Task description:
Read the data and repeat all of it exactly.

Data provided:
DFT results

C2 P1 Ta1, two-dimensional crystal by optB88-vdW (remark: doubtful) => electron work function 5.84 eV
ordered Ga0.6Al0.4As in Imm2, No. 44, (100) face, 8.1 Å thick layer by PET-OMAD-S+D3(BJ) (machine-learned potential) => E_surf 0.97 J/m²
Al6 As3 N1 P2 in P31m, No. 157 by GFN1-xTB (tight binding) => transverse sound velocity vt of the polycrystalline aggregate 3.111 km/s, Debye characteristic temperature from elastic data 383.9 K
ordered RhGe0.5Si0.5 in Pmn21, No. 31, (100) face, 8.0 Å thick layer by GGA-PBE => E_surf 1.50 J/m²
cadmium metastannate (CdSnO3) in C2/m, No. 12 by GGA-PBEsol => b 3.244 Å, length of lattice vector c 7.371 Å, theoretical density 6.808 g/cm3, avg. NN distance rNN 2.052 Å, lattice angle β of the conventional cell 106.6 degrees, mean Sn–neighbor distance (6 nearest neighbors) 2.102 Å [measured: CdSnO3 (perovskite type, Pnma): density = 7.615 g/cm³ (X-ray cell volume)]
Ga2 N1 P1 in P3m1, No. 156, substitutional Ge impurity at the P site (Ge(P)), 1 in every 9 substituted by DFT-LDA => electronic DOS in a window of about ±0.4 eV centered on the Fermi energy 0.115 states/eV per atom
Te8 W1 Zr1 in P422, No. 89, (100) face, 19.8 Å thick layer by GGA-PBE => electronic DOS in a window of about ±0.2 eV centered on the Fermi energy 0.550 states/eV per atom
cadmium indium selenide (CdIn2Se4) in I-42m, No. 121 by HSE06@PBE => calculated lowest direct bandgap 1.490 eV [measured: CdIn2Se4 (α, P-42m): smallest direct gap = 1.65 eV (thermoreflectance)]
In2S3 in R-3c, (10-11) surface, 11.0 Å film by WC (remark: doubtful: it includes the strain energy of another functional's geometry) => E_surf 0.46 J/m²
tantalum tetratelluride (TaTe4) in P4/mcc, No. 124 by CHGNet 0.3.0 (machine-learned potential) (remark: doubtful: it relaxed to a cell whose proportions differ from the given one's by over 8%) => cell volume per atom 29.9 Å³ per atom [measured: TaTe4 (P4cc): volume = 28.89 Å³/atom (diffraction)]
zinc-blende GaP in F-43m, neutral P-on-Ga antisite, 32-atom cell by r2SCAN+D3(BJ) => calculated largest spacing between adjacent energy levels near the Fermi level 0.766 eV, calculated gap between the highest occupied and lowest unoccupied levels 0.390 eV [measured: GaP (F-43m): band gap = 2.24 eV (p-type)]
L12 TaCo3 in Pm-3m, No. 221 by WC (remark: doubtful: it includes the strain energy of another functional's geometry) => ΔHf -0.27 eV atom⁻¹
Y2ScAlO6 in R-3, (11-20) surface, 8.2 Å film by GGA-PBEsol => EA 2.38 eV
Cd1 Mn1 Te2 in R3m, No. 160 by SevenNet-l3i5 (machine-learned potential) (remark: not the ground state) => cell volume per atom 34.1 Å³ per atom
NiAs-type chromium monotelluride in P63/mmc, No. 194, (10-10) face, 10.5 Å thick layer by MACE-MPA-0 (machine-learned potential) => E_surf 0.47 J/m²
As2 Ga2 In1 Sb1 in P3m1, No. 156 by PBEsol+D3(BJ) (remark: doubtful) => electronic DOS in a window of about ±0.4 eV centered on the Fermi energy 0.040 states/eV per atom
NaAlO2 in Pna21, (010) surface, 7.1 Å film by GGA-PBEsol => ionization potential 5.73 eV
Nb3S4 in P63/m, neutral S vacancy (6-fold site), 28-atom cell, S-rich by MACE-MPA-0 (machine-learned potential) => E_form 3.12 eV
Li1 N6 Na1 Si4 in Cm, No. 8 by PET-OMat-S (machine-learned potential) => ΔHf -1.13 eV atom⁻¹
Hf2MnCo in P4/mmm, (110) surface, 8.8 Å film by GGA-PBEsol (remark: doubtful) => E_surf 2.46 J/m²
B2 TaW, neutral Ta on the W site (Ta(W)), 32-atom supercell by GGA-PBE => electronic DOS in a window of about ±0.4 eV centered on the Fermi energy 0.762 states/eV per atom
In1 N2 Y1 in P4/nmm, No. 129, (100) face, 8.6 Å thick layer by GGA-PBE => calculated band gap 0.00 eV
Nb2CAs MAX phase, substitutional N impurity at the C site (N(C)), 1 in every 8 substituted by GGA-PBEsol => cell length a 3.295 Å, length of lattice vector c 11.91 Å, ⟨dNN⟩ (dopant site, 6-fold coordination) 2.203 Å, volume change per atom -0.227 %
Ge2 N4 Sn1 in Pm, No. 6 by GGA-PBEsol => cell volume per atom 13.6 Å³ per atom
ordered Sc0.5Al0.5N in P4/mmm, No. 123, (110) face, 4.3 Å thick layer by GGA-PBEsol => EA 2.47 eV
Al1 As1 Pd1 Ti1 in Pmn21, No. 31, (100) face, 9.0 Å thick layer by GGA-PBE => E_surf 1.25 J/m²
La1 Y1 in P3m1, No. 156 by SevenNet-0 (machine-learned potential) => G_VRH 4.67 GPa, modulus of elasticity (Hill average) 13.33 GPa, C11 36.81 GPa, C12 27.32 GPa, C13 26.93 GPa, C33 34.33 GPa
dinickel boride (Ni2B) in I4/mcm, No. 140, (100) face, 5.0 Å thick layer by GGA-PBEsol => electronic DOS in a window of about ±0.2 eV centered on the Fermi energy 0.636 states/eV per atom
Janus SnSSe in P3m1, sheet, 2 layers by r2SCAN+D3(BJ) (remark: doubtful) => ionization potential 6.17 eV
ordered CaI1.5Br0.5 in C2/m, No. 12 by PET-OMat-S (machine-learned potential) => G_VRH 8.20 GPa, modulus of elasticity (Hill average) 20.71 GPa, highest Gamma-point phonon wavenumber of the calculated cell 193.9 1/cm, mixing energy relative to CaBr2 and CaI2 in the Pnnm structure 6.952 meV/atom, Poisson's ratio νH in the Hill approximation 0.263, speed of sound (longitudinal, polycrystalline) 2.634 km/s
Fe4Ni3 in C2/m by MACE-MPA-0 (machine-learned potential) => cell volume per atom 11.6 Å³ per atom
Pb2 Se2 Sn1 Te1 in C2/m, No. 12, substitutional Na impurity at the Sn site (Na(Sn)), 1 in every 5 substituted by r2SCAN meta-GGA => calculated largest spacing between adjacent energy levels near the Fermi level 0.312 eV, calculated gap between the highest occupied and lowest unoccupied levels 0.000 eV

Result:
DFT results

C2 P1 Ta1, two-dimensional crystal by optB88-vdW (remark: doubtful) => electron work function 5.84 eV
ordered Ga0.6Al0.4As in Imm2, No. 44, (100) face, 8.1 Å thick layer by PET-OMAD-S+D3(BJ) (machine-learned potential) => E_surf 0.97 J/m²
Al6 As3 N1 P2 in P31m, No. 157 by GFN1-xTB (tight binding) => transverse sound velocity vt of the polycrystalline aggregate 3.111 km/s, Debye characteristic temperature from elastic data 383.9 K
ordered RhGe0.5Si0.5 in Pmn21, No. 31, (100) face, 8.0 Å thick layer by GGA-PBE => E_surf 1.50 J/m²
cadmium metastannate (CdSnO3) in C2/m, No. 12 by GGA-PBEsol => b 3.244 Å, length of lattice vector c 7.371 Å, theoretical density 6.808 g/cm3, avg. NN distance rNN 2.052 Å, lattice angle β of the conventional cell 106.6 degrees, mean Sn–neighbor distance (6 nearest neighbors) 2.102 Å [measured: CdSnO3 (perovskite type, Pnma): density = 7.615 g/cm³ (X-ray cell volume)]
Ga2 N1 P1 in P3m1, No. 156, substitutional Ge impurity at the P site (Ge(P)), 1 in every 9 substituted by DFT-LDA => electronic DOS in a window of about ±0.4 eV centered on the Fermi energy 0.115 states/eV per atom
Te8 W1 Zr1 in P422, No. 89, (100) face, 19.8 Å thick layer by GGA-PBE => electronic DOS in a window of about ±0.2 eV centered on the Fermi energy 0.550 states/eV per atom
cadmium indium selenide (CdIn2Se4) in I-42m, No. 121 by HSE06@PBE => calculated lowest direct bandgap 1.490 eV [measured: CdIn2Se4 (α, P-42m): smallest direct gap = 1.65 eV (thermoreflectance)]
In2S3 in R-3c, (10-11) surface, 11.0 Å film by WC (remark: doubtful: it includes the strain energy of another functional's geometry) => E_surf 0.46 J/m²
tantalum tetratelluride (TaTe4) in P4/mcc, No. 124 by CHGNet 0.3.0 (machine-learned potential) (remark: doubtful: it relaxed to a cell whose proportions differ from the given one's by over 8%) => cell volume per atom 29.9 Å³ per atom [measured: TaTe4 (P4cc): volume = 28.89 Å³/atom (diffraction)]
zinc-blende GaP in F-43m, neutral P-on-Ga antisite, 32-atom cell by r2SCAN+D3(BJ) => calculated largest spacing between adjacent energy levels near the Fermi level 0.766 eV, calculated gap between the highest occupied and lowest unoccupied levels 0.390 eV [measured: GaP (F-43m): band gap = 2.24 eV (p-type)]
L12 TaCo3 in Pm-3m, No. 221 by WC (remark: doubtful: it includes the strain energy of another functional's geometry) => ΔHf -0.27 eV atom⁻¹
Y2ScAlO6 in R-3, (11-20) surface, 8.2 Å film by GGA-PBEsol => EA 2.38 eV
Cd1 Mn1 Te2 in R3m, No. 160 by SevenNet-l3i5 (machine-learned potential) (remark: not the ground state) => cell volume per atom 34.1 Å³ per atom
NiAs-type chromium monotelluride in P63/mmc, No. 194, (10-10) face, 10.5 Å thick layer by MACE-MPA-0 (machine-learned potential) => E_surf 0.47 J/m²
As2 Ga2 In1 Sb1 in P3m1, No. 156 by PBEsol+D3(BJ) (remark: doubtful) => electronic DOS in a window of about ±0.4 eV centered on the Fermi energy 0.040 states/eV per atom
NaAlO2 in Pna21, (010) surface, 7.1 Å film by GGA-PBEsol => ionization potential 5.73 eV
Nb3S4 in P63/m, neutral S vacancy (6-fold site), 28-atom cell, S-rich by MACE-MPA-0 (machine-learned potential) => E_form 3.12 eV
Li1 N6 Na1 Si4 in Cm, No. 8 by PET-OMat-S (machine-learned potential) => ΔHf -1.13 eV atom⁻¹
Hf2MnCo in P4/mmm, (110) surface, 8.8 Å film by GGA-PBEsol (remark: doubtful) => E_surf 2.46 J/m²
B2 TaW, neutral Ta on the W site (Ta(W)), 32-atom supercell by GGA-PBE => electronic DOS in a window of about ±0.4 eV centered on the Fermi energy 0.762 states/eV per atom
In1 N2 Y1 in P4/nmm, No. 129, (100) face, 8.6 Å thick layer by GGA-PBE => calculated band gap 0.00 eV
Nb2CAs MAX phase, substitutional N impurity at the C site (N(C)), 1 in every 8 substituted by GGA-PBEsol => cell length a 3.295 Å, length of lattice vector c 11.91 Å, ⟨dNN⟩ (dopant site, 6-fold coordination) 2.203 Å, volume change per atom -0.227 %
Ge2 N4 Sn1 in Pm, No. 6 by GGA-PBEsol => cell volume per atom 13.6 Å³ per atom
ordered Sc0.5Al0.5N in P4/mmm, No. 123, (110) face, 4.3 Å thick layer by GGA-PBEsol => EA 2.47 eV
Al1 As1 Pd1 Ti1 in Pmn21, No. 31, (100) face, 9.0 Å thick layer by GGA-PBE => E_surf 1.25 J/m²
La1 Y1 in P3m1, No. 156 by SevenNet-0 (machine-learned potential) => G_VRH 4.67 GPa, modulus of elasticity (Hill average) 13.33 GPa, C11 36.81 GPa, C12 27.32 GPa, C13 26.93 GPa, C33 34.33 GPa
dinickel boride (Ni2B) in I4/mcm, No. 140, (100) face, 5.0 Å thick layer by GGA-PBEsol => electronic DOS in a window of about ±0.2 eV centered on the Fermi energy 0.636 states/eV per atom
Janus SnSSe in P3m1, sheet, 2 layers by r2SCAN+D3(BJ) (remark: doubtful) => ionization potential 6.17 eV
ordered CaI1.5Br0.5 in C2/m, No. 12 by PET-OMat-S (machine-learned potential) => G_VRH 8.20 GPa, modulus of elasticity (Hill average) 20.71 GPa, highest Gamma-point phonon wavenumber of the calculated cell 193.9 1/cm, mixing energy relative to CaBr2 and CaI2 in the Pnnm structure 6.952 meV/atom, Poisson's ratio νH in the Hill approximation 0.263, speed of sound (longitudinal, polycrystalline) 2.634 km/s
Fe4Ni3 in C2/m by MACE-MPA-0 (machine-learned potential) => cell volume per atom 11.6 Å³ per atom
Pb2 Se2 Sn1 Te1 in C2/m, No. 12, substitutional Na impurity at the Sn site (Na(Sn)), 1 in every 5 substituted by r2SCAN meta-GGA => calculated largest spacing between adjacent energy levels near the Fermi level 0.312 eV, calculated gap between the highest occupied and lowest unoccupied levels 0.000 eV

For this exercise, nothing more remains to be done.